Lawrence of Arabia (Superbit)

Columbia Pictures/Sony Pictures Home Entertainment . R4 . COLOR . 219 mins . M15+ . PAL

  Feature
Contract

The restoration of this film was completed in 1988, just saving the original print before it was destroyed by time. Effectively restored to the nth degree, every frame of this film looks exquisite and better than it ever could have.

Originally shot in 1962, Lawrence of Arabia is a grand achievement and a film most definitely worth investigating. I personally had never seen the film and was very much looking forward to the Superbit version, having not had the chance to look at the original 'Collector’s Edition' DVD release.

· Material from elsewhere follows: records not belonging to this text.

First-principles data

ωB97M-V//r2SCAN+rVV10 gives the reaction O-H* + Si(nPr)(OMe)3 → O-Si(nPr)(OMe)2* + MeOH (Si(nPr)(OMe)3 = trimethoxy(propyl)silane) on methylated amorphous SiO₂ as a model for SiOCH, with 2.8 Si–CH₃ nm⁻² and 1.4 OH nm⁻² (supercell area of 1.45 nm²) (remark: r2SCAN+rVV10 missed its lab check on barriers; one patch of a glass that a learned potential made; the saddle covers only part of the step; the slab may have a lower form) an activation energy from the adsorbed state of 1.19 eV and a saddle-point energy relative to the isolated reactants of 0.14 eV.

r2SCAN ΔSCF predicts that a Zn atom (neighbours O at 1.87, 1.99, 2.06, 2.08 and 2.26 Å; nearest metal Ga at 2.90 Å) in amorphous InGaZnO4 (defect-free, quenched sample 5) (remark: not checked against measurements; a learned potential made the glass) has a Zn 2p core-level shift (CLS) from the mean Zn binding energy in the pristine film of -0.34 eV.

DFT-r2SCAN gives the Rh surface vacancy on MnP-structured RhSi(101) with mixed Rh–Si termination (terminating atoms displaced, lowest energy found at the periodicity of the truncated bulk) (remark: not checked against measurements) an effective formation energy at 300 °C relative to the stoichiometric bulk crystal of 1.14 eV.

r2SCAN+rVV10 gives the band of the rock of SiH3 bonded to Si (2 modes per cell) at the reacting site after the step Si2H6(g) → SiH3* + SiH3* (at the two atoms of one dimer (bare Si and bare Ge)) on otherwise H-covered Si(001)-2×1 (2.4 nm² cell) (remark: not checked against measurements; this method's intensities are noisy on Si and Ge, and weak ones by twofold or more; the product may have lower forms) an IIR per cell (E ⊥ surface) of 1.3 km/mol.

DFT-r2SCAN gives Si at the Hf position (SiHf) in monoclinic HfO₂ (ground-state configuration in each charge state) (remark: not checked against measurements) an algebraically smallest eigenvalue of Pij, the elastic dipole tensor, in the 0 charge state (positive if the crystal expands) of -16.9 eV, a median of the three elastic dipole tensor eigenvalues for the defect with charge 0 (positive when the crystal tends to expand) of 3.8 eV and a highest principal component of the elastic dipole tensor, P_max (charge state 0, positive for expansion of the host) of 6.2 eV.

transition-state theory on optB88-vdW//r2SCAN+rVV10 gives the reaction Hf(NMe2)4 → Hf(NMe2)3* + NMe2* (Hf(NMe2)4 = tetrakis(dimethylamido)hafnium) at a full inhibitor layer of acetylacetone (enol) (bound by Hacac → C5H7O2* + ½ H2; 3.3 per nm²), less one molecule per cell, on clean molybdenum (110) surface (10 Pa gas pressure, 1.54 nm² cell) (remark: not checked against measurements; an unconfirmed saddle; with estimated vibrations) a log10 of the surface reaction rate constant relative to the adsorbed state, k in s⁻¹, T = 250 °C of -3.6.

harmonic transition-state theory on r2SCAN+rVV10//rev-vdW-DF2 predicts that the surface reaction CH₃C(CH)OH_ads → CH₂C(CH)OH_ads + H_ads on single-crystal Ru(101̄1) (remark: the same calculation in rev-vdW-DF2 missed its lab check on barriers) has a log10 kf(200 °C) in s⁻¹ of 7.0, a log10 kf(300 °C) in s⁻¹ of 8.0, a log10 kf(400 °C) in s⁻¹ of 8.7 and a log10(k_rev/s⁻¹) at 300 °C, per site at unit coverages of 2.4.

DFT (LDA) predicts that oxygen-doped wurtzite AlN (6.25% of the anion sites) with 2.08% compensating cation vacancies (film orientation: (0001), biaxial strain: -3%, cell: Al₄₇N₄₅O₃) (remark: not checked against measurements) has a stiffened longitudinal acoustic velocity along c of 11.47 km s⁻¹.

ωB97M-V//ωB97X-D3(BJ) gives the gas-phase protolysis Pt(MeCp)(CH3)3 + HCOOH → Pt(HCOO)(CH3)3 + MeCpH (MeCpH: 1-methylcyclopentadiene) (remark: this method missed its lab check on activation energies) a ΔH‡ (298 K, singlet path, vs. separated reactants) of 73.8 kJ mol⁻¹.

r2SCAN ΔSCF on r2SCAN+rVV10 geometries gives an F atom (in F4H3MoN2; bonded to Mo; accepting 2 H bonds from N; one of 3 alike) of the adsorbed product of the step N-MoF5* + N2H4 → N-MoF4(NHNH2)* + HF (earlier: MoF6 binds at N-H and loses F as HF) on β-Si₃N₄(0001) (6.0 NH₂/nm², 6.0 NH/nm²) (adsorbate coverage of 0.67 per nm²) (remark: not checked against measurements; the product may have lower forms) a F 1s BE shift (reference: F attached to Mo in MoF₆ vapor) of -5.78 eV, a F 1s BE shift, initial-state part (reference: F bonded to Mo in gas-phase MoF₆) of -4.56 eV and an electronic relaxation part of the fluorine 1s XPS shift, referenced to F attached to Mo in MoF₆ vapour of -1.22 eV.

harmonic transition-state theory on RPBE//rev-vdW-DF2 gives the reaction SiH4* → SiH3* + H* on Rh(111) precovered with 7.0 Cl per nm² (1.01 nm² cell) a log10(sr) at 300 °C, with sr the reactive sticking coefficient without blocking by the layer of -1.4.

ωB97M-V//ωB97X-D3(BJ) gives the gas-phase dissociative ionization e⁻ + Zr(MeCp)2Me → Zr(MeCp)2⁺ + CH3 + 2 e⁻ (remark: not checked against measurements) a thermodynamic energy threshold E_thr at 0 K of 8.03 eV.

PBE0-D3(BJ)//ωB97X-D3(BJ) predicts that the gas-phase dissociative electron attachment e⁻ + Hf(OtBu)3 → Hf(OtBu)2 + OtBu⁻ (remark: not checked against measurements) has a thermodynamic energy threshold E_thr at 0 K of 3.30 eV.

DFT-r2SCAN predicts that interstitial O paired with Ta substituting for Cu in Cu (Fm3̄m, no. 225) (periodic simulation cell of 108 sites) has a Ta–O distance in the lowest-energy configuration found of 1.91 Å.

It’s a beautiful and remarkable film, making full use of the massive desert vistas in its original 70mm format (and apparently one of the last films to ever do so). While the story itself seems almost devoid of plot with barely a woman in sight, it is a magnificent tale and languidly takes its time relating the characters and events that made up this real life historical figure. While the T.E. Lawrence of the title manages some extraordinary feats in the desert, he is consumed by the power he has been granted, eventually being driven to the brink of insanity by the civil war raging unchecked within him. This war between his God complex and his desire to be an ordinary man can be compared to that of Jesus; the story even visiting some of the same locales that Jesus frequented in life.

"No prisoners!"

Much has been said about the film and the man and the extraordinary portrayals of Lawrence by Peter O’Toole and his sidekick Sherif Ali played by Omar Sharif, so I shan’t bother to re-iterate here. DVDnet has an excellent review of the restoration of this film and its original DVD release of the 'Collector’s Edition' which you can read here.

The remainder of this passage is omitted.